**Problem**
According to the ProSomnus prospectus supplement, what was the closing price of the company's common stock on November 6, 2023?

PROSPECTUS SUPPLEMENT NO. 10 Filed Pursuant to Rule 424(b)(3)
(to Prospectus dated June 2, 2023) Registration No. 333-269156

 

ProSomnus, Inc.

 

 

 

This prospectus supplement is being filed to update and supplement the information contained in the prospectus dated June 2, 2023 (the “Prospectus”) filed by ProSomnus, Inc. (the “Company”) with the information contained in the Company’s Current Report on Form 8-K, filed with the SEC on November 7, 2023. Accordingly, we have attached such Current Report on Form 8-K to this prospectus supplement.

 

This prospectus supplement updates and supplements the information in the Prospectus and is not complete without, and may not be delivered or utilized except in combination with, the Prospectus, including any amendments or supplements thereto. This prospectus supplement should be read in conjunction with the Prospectus and if there is any inconsistency between the information in the Prospectus and this prospectus supplement, you should rely on the information in this prospectus supplement.

 

Our common stock and our public warrants are listed on the Nasdaq Global Market and Nasdaq Capital Market, respectively, under the symbols “OSA” and “OSAAW,” respectively. On November 6, 2023, the closing price of our common stock was $0.62 and the closing price for our public warrants was $0.08.

 

We are an “emerging growth company” as defined under the federal securities laws and, as such, have elected to comply with certain reduced public company reporting requirements.

 

Investing in our securities is highly speculative and involves a high degree of risk. Before buying any securities, you should carefully read the discussion of the risks of investing in our securities in “Risk Factors” beginning on page 13 of the Prospectus.

 

Neither the Securities and Exchange Commission nor any state securities commission has approved or disapproved of these securities or determined if this prospectus is truthful or complete. Any representation to the contrary is a criminal offense.

 

The date of this prospectus supplement is November 7, 2023.

 

 

 

 

 

 

 

UNITED STATES

SECURITIES AND EXCHANGE COMMISSION

Washington, D.C. 20549

 

FORM 8-K

 

CURRENT REPORT

Pursuant to Section 13 or 15(d) of the
Securities Exchange Act of 1934

 

Date of Report (Date of earliest event reported): November 2, 2023

 

PROSOMNUS, INC.

(Exact name of registrant as specified in its charter)

 

Delaware   001-41567   88-2978216
(State or other jurisdiction of
incorporation)
  (Commission file number)   (IRS Employer Identification No.)

**Provided records**
Simulation summary

DFT-PBE gives In2GaAlSe6 (indium gallium aluminum selenide) (#146) (remark: doubtful) a DOS near EF (about ±0.2 eV) of 0.013 states/eV per atom.

DFT-r2SCAN gives the Ir-Rh-Co-Al compound Ir2RhCoAl4 (#123) a DOS near EF (about ±0.2 eV) of 0.180 states/eV per atom, a spin polarization around the Fermi energy of 34.35 % and a highest spin magnetic moment among all atomic sites of 0.941 μB.

DFT-PBEsol gives TiWSi4 (titanium tungsten silicide) (#38) (-1% uniaxial strain along [100]) a DOS near EF (about ±0.2 eV) of 0.567 states/eV per atom, a ΔE vs. the undeformed cell of 0.721 meV atom⁻¹ and a σ_uniaxial (tensile > 0) of -1.352 GPa.

DFT-r2SCAN gives a free-standing 2D crystal of NbSSe a DOS near EF (about ±0.2 eV) of 0.880 states/eV per atom.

**Written answer**
$0.62